Currying is a very common little technique in functional programming languages such as Haskell that allow functions to return functions. (That is allow higher-order functions to be written.)

I will now attempt to explain it, here using Haskell for the examples.

First a very simple function

Here's a function, succ, that adds one on to it's input:

    succ :: int -> int
    succ x = x + 1
The 'int -> int' bit says that this is a function mapping an int to an int. To apply this function you can do 'succ 1' for example, which results in 2.

Now what if you wish a function that takes more than one input? The traditional way is....

Using a Cartesian product for the domain

Here's a function that adds two numbers together:

    add :: (int, int) -> int
    add (x,y) = x + y
This says that 'add' is a function mapping a Cartesian product of two ints to another int.

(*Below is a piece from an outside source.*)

Computed values

MgCd3Cu6Ga2 (P3m1) was studied in r2SCAN+D4 (remark: doubtful: it includes the strain energy of another functional's geometry), where its energy of mixing from Mg2Cu3Ga and Cd2Cu3Ga in the P63/mmc structure equals -6.453 meV/atom.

Simulation summary

Fe2PdNi in P4/mmm, tetragonal by EAM (force field) (remark: doubtful: it relaxed to a cell whose proportions differ from the given one's by over 8%) -> lowest Γ-point phonon frequency excluding acoustic modes (imaginary reported as negative) 60.47 cm^-1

Applying add to the ordered pair (x,y) results in x+y. ('x+y' being the rule of the function.)

To call the function, you would do something like:

    add (2,3)
Which (obviously enough) evaluates to 5.

Note that the brackets must be there as the function expects an ordered pair for input.

This is all well and good, except when you wish to do a function call something like:

    foo0( foo1( foo2(2,4,5), foo(3) ) )
Okay, not a terribly good example, but you get the point -- there are lots of annoying parentheses about the place. One of the more mundane uses of currying is simply to reduce the number of parentheses needed.

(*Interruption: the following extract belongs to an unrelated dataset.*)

First-principles data

adatom on Co(0001), reaction Co* + 2 CH3COOH(g) → Co(CH3COO)2(g) + H2(g) at the added Co atom (originally bonded to 3 Co), 1.31 nm² slab cell by RPBE//r2SCAN+rVV10 (remark: not checked against measurements; another spin state is close in energy) → overall reaction energy per atom removed 0.68 eV
gaseous BrF5⁻, doublet, anion of: bromine pentafluoride by ωB97X-D3(BJ) → shortest Br-F distance (center to ligand) 1.856 Å, longest Br-F distance (center to ligand) 2.168 Å, smallest F-Br-F angle 89 degrees, largest F-Br-F angle 179 degrees
reaction 2 PtF6(g) + SiH2I2(g) → Pt2Si(s) + 6 F2(g) + H2(g) + I2(g) by ωB97M-V with measured sublimation enthalpies and rev-vdW-DF2's formation energy of the solid (remark: this method missed its lab check) → reaction enthalpy at 298 K 10.53 eV
gallium nitride, iron interstitial (Fe_i), charge +1, spin 3/2, about C3v symmetry, nucleus: N with 4 Ga at 1.95 to 2.00 Å, 2.47 Å from the atom with the most spin, mean of 3 alike by r2SCAN on HSE06 geometries → quadrupole coupling eQVzz/h of ¹⁴N -0.34 MHz, net spin on the atom (in its Voronoi cell) 0.032 electrons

So how does currying work?

Here's the add function again, this time done using currying:

    add :: int -> (int -> int)
    add a b = a + b
Now to call the function you would do:

    add 2 3
Let's step back a moment; what does the signature of this new add function mean?

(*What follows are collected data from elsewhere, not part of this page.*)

{"formula": "non-crystalline InGaZnO4 formed by cooling at 270 kelvin per picosecond", "case": "Zn atom (bonded to 4 O; to 3 O without the defect; 3.68 Å from the defect) at interstitial H (charge -1; as a hydroxyl; nearest metals Zn at 2.4 Å, Ga at 2.4 Å, Ga at 2.8 Å, Ga at 3.4 Å and Ga at 3.6 Å)", "xc": "r²SCAN", "remark": "such values missed their lab check; a learned potential made the glass; metals trap two of the electrons, and in HSE06 such forms are almost never as stable as charge +1; includes a lasting rearrangement of the glass", "⁶⁷Zn NMR quadrupolar coupling parameter C_Q [MHz]": 41.3, "asymmetry η_Q of the quadrupole coupling tensor": 0.11}
{"formula": "amorphous oxide with a metal composition of In:Ga:Zn = 1:1:2", "case": "Zn atom (bonded to 4 O; 3.59 Å from the defect) at interstitial H (charge +1; as a hydroxyl; nearest metals Zn at 2.3 Å, Zn at 2.5 Å, Ga at 2.5 Å, In at 2.9 Å and Ga at 3.0 Å)", "xc": "HSE06 on r2SCAN geometries", "remark": "such values missed their lab check; a learned potential made the glass; the sign means little, as η is near 1", "⁶⁷Zn NMR quadrupolar coupling parameter C_Q [MHz]": -23.9}
{"formula": "a-In-Zn-O (cation ratio In:Zn = 1:5)", "case": "Zn atom (bonded to 4 O; 3.43 Å from the defect) at an O vacancy holding one H (charge -1; as H on metal; the missing O was bonded to 3 In; nearest metals In at 2.1 Å, In at 2.1 Å, In at 2.3 Å, In at 3.5 Å and Zn at 3.5 Å)", "xc": "r²SCAN", "remark": "such values missed their lab check; a learned potential made the glass; it may ionize in a larger cell; metals trap two of the electrons, and in HSE06 such forms are almost never as stable as charge +1", "⁶⁷Zn NMR quadrupolar coupling parameter C_Q [MHz]": 29.2, "asymmetry η_Q of the quadrupole coupling tensor": 0.20}
{"formula": "amorphous In-Ga-Zn oxide (In:Ga:Zn = 3:1:2)", "case": "Zn atom (bonded to 4 O; 3.39 Å from the defect) at an O vacancy holding two H (charge +2; as one H on metal and a hydroxyl; the missing O was bonded to 2 In and 1 Ga; nearest metals In at 2.1 Å, In at 2.4 Å, Ga at 2.4 Å, Ga at 3.2 Å and Zn at 3.5 Å)", "xc": "HSE06 on r2SCAN geometries", "remark": "such values missed their lab check; a learned potential made the glass; the sign means little, as η is near 1", "⁶⁷Zn NMR quadrupolar coupling parameter C_Q [MHz]": -27.9}
{"formula": "a-Ga-Zn-O (cation ratio Ga:Zn = 1:2)", "case": "Zn atom (bonded to 4 O at 1.94 to 1.99 Å), pristine structure from quench run 1", "xc": "r2SCAN with semicore states", "remark": "such values missed their lab check; a learned potential made the glass", "⁶⁷Zn NMR quadrupolar coupling parameter C_Q [MHz]": -13.2}
{"formula": "a-In-Zn-O (cation ratio In:Zn = 1:3)", "case": "Zn atom (bonded to 4 O at 1.93 to 2.04 Å) (the higher in coupling of 2 such), pristine structure from quench run 4", "xc": "HSE06 on r2SCAN geometries", "remark": "such values missed their lab check; a learned potential made the glass", "⁶⁷Zn NMR quadrupolar coupling parameter C_Q [MHz]": 22.8}
{"formula": "amorphous In-Ga-Zn oxide (In:Ga:Zn = 1:1:4)", "case": "Zn atom (neighbours O at 1.91, 1.96, 1.96 and 2.15 Å; nearest metal Zn at 2.87 Å; 2.56 Å from the defect) at interstitial H (charge +1; as a hydroxyl; nearest metals Zn at 2.5 Å, Zn at 2.5 Å, Zn at 2.6 Å, Zn at 2.7 Å and Ga at 3.2 Å)", "xc": "r²SCAN", "remark": "such values missed their lab check; a learned potential made the glass", "⁶⁷Zn NMR quadrupolar coupling parameter C_Q [MHz]": -21.5, "asymmetry η_Q of the quadrupole coupling tensor": 0.89}
{"formula": "amorphous oxide with a metal composition of In:Ga:Zn = 1:3:6", "case": "Zn atom (bonded to 4 O; 2.70 Å from the defect) at interstitial H (charge +1; as a hydroxyl; nearest metals Zn at 2.5 Å, Zn at 2.7 Å, In at 2.7 Å, Zn at 2.7 Å and Ga at 2.8 Å)", "xc": "LAK on r2SCAN geometries", "remark": "such values missed their lab check; a learned potential made the glass; includes a lasting rearrangement of the glass", "⁶⁷Zn NMR quadrupolar coupling parameter C_Q [MHz]": -21.8}
{"formula": "amorphous oxide with a metal composition of In:Ga:Zn = 1:2:1", "case": "Zn atom (bonded to 5 O at 2.01 to 2.10 Å), pristine structure from quench run 3", "xc": "r²SCAN", "remark": "such values missed their lab check; a learned potential made the glass", "⁶⁷Zn NMR quadrupolar coupling parameter C_Q [MHz]": 17.6, "asymmetry η_Q of the quadrupole coupling tensor": 0.20}
{"formula": "a-In-Zn-O (cation ratio In:Zn = 1:1)", "case": "Zn atom (bonded to 4 O at 1.92 to 2.03 Å) (the lower in coupling of 2 such), pristine structure from quench run 3", "xc": "r²SCAN", "remark": "such values missed their lab check; a learned potential made the glass", "⁶⁷Zn NMR quadrupolar coupling parameter C_Q [MHz]": -12.5, "asymmetry η_Q of the quadrupole coupling tensor": 0.79}
{"formula": "amorphous oxide with a metal composition of In:Ga:Zn = 4:1:1", "case": "Zn atom (bonded to 4 O at 1.92 to 2.04 Å), pristine structure from quench run 4", "xc": "HSE06 on r2SCAN geometries", "remark": "such values missed their lab check; a learned potential made the glass", "⁶⁷Zn NMR quadrupolar coupling parameter C_Q [MHz]": 24.2}
{"formula": "amorphous oxide with a metal composition of In:Ga:Zn = 1:3:2", "case": "Zn atom (bonded to 4 O; 3.45 Å from the defect) at interstitial H (charge -1; as a hydroxyl; nearest metals Zn at 2.5 Å, In at 2.7 Å, Ga at 2.8 Å, In at 2.8 Å and In at 3.0 Å)", "xc": "r²SCAN", "remark": "such values missed their lab check; a learned potential made the glass; metals trap two of the electrons, and in HSE06 such forms are almost never as stable as charge +1; includes a lasting rearrangement of the glass", "⁶⁷Zn NMR quadrupolar coupling parameter C_Q [MHz]": -30.2, "asymmetry η_Q of the quadrupole coupling tensor": 0.71}
{"formula": "amorphous oxide with a metal composition of In:Ga:Zn = 5:1:6", "case": "Zn atom (with a share of the trapped electrons; neighbours O at 1.97, 2.04 and 2.05 Å; nearest metal In at 2.73 Å; 5.01 Å from the defect) at interstitial H (charge -1; as a hydroxyl; nearest metals Zn at 2.3 Å, In at 2.6 Å, In at 2.8 Å, Zn at 2.9 Å and In at 2.9 Å)", "xc": "LAK on r2SCAN geometries", "remark": "such values missed their lab check; a learned potential made the glass; it may ionize in a larger cell; metals trap two of the electrons, and in HSE06 such forms are almost never as stable as charge +1; the sign means little, as η is near 1", "⁶⁷Zn NMR quadrupolar coupling parameter C_Q [MHz]": -10.1, "asymmetry η_Q of the quadrupole coupling tensor": 0.97}
{"formula": "amorphous In-Ga-Zn oxide (In:Ga:Zn = 2:3:1)", "case": "Zn atom (bonded to 5 O; 3.86 Å from the defect) at an O vacancy holding one H (charge -1; as H on metal; the missing O was bonded to 1 In, 2 Ga and 1 Zn; nearest metals Zn at 1.5 Å, Ga at 1.8 Å, Ga at 2.1 Å, Zn at 2.6 Å and In at 3.6 Å)", "xc": "HSE06 on r2SCAN geometries", "remark": "such values missed their lab check; a learned potential made the glass; metals trap two of the electrons, and in HSE06 such forms are almost never as stable as charge +1; the sign means little, as η is near 1", "⁶⁷Zn NMR quadrupolar coupling parameter C_Q [MHz]": 19.0}
{"formula": "a-In-Zn-O (cation ratio In:Zn = 1:2)", "case": "Zn atom (bonded to 4 O; 3.77 Å from the defect) at interstitial H (charge -1; as H on metal; nearest metals Zn at 1.6 Å, In at 2.3 Å, In at 2.5 Å, Zn at 2.8 Å and In at 3.1 Å)", "xc": "LAK on r2SCAN geometries", "remark": "such values missed their lab check; a learned potential made the glass; the structure isn't a minimum in HSE06; usually not the lowest form at this charge; includes a lasting rearrangement of the glass", "⁶⁷Zn NMR quadrupolar coupling parameter C_Q [MHz]": -14.2}
{"formula": "amorphous oxide with a metal composition of In:Ga:Zn = 2:1:1", "case": "Zn atom (bonded to 4 O at 1.90 to 2.08 Å), pristine structure from quench run 3", "xc": "HSE06 on r2SCAN geometries", "remark": "such values missed their lab check; a learned potential made the glass", "⁶⁷Zn NMR quadrupolar coupling parameter C_Q [MHz]": -25.4}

'int -> (int -> int)' says that the function takes a single int, and returns a function mapping an int to an int.

This works as follows:

First the 'add 2' bit is evalutated. This returns a function, which we'll name 'add2' for simplicity. Essentially this function has the definition:

    add2 :: int -> int
    add2 y = 2 + y
So now you're left with 'add2 3' to evaluate, which of course gives 5.

So in general....

Even if you don't understand the above waffle, just remember this. Given a function definition such as:

    foo :: int -> int -> int -> int
The type after the last arrow is what the function (eventually) returns when fully evalutated.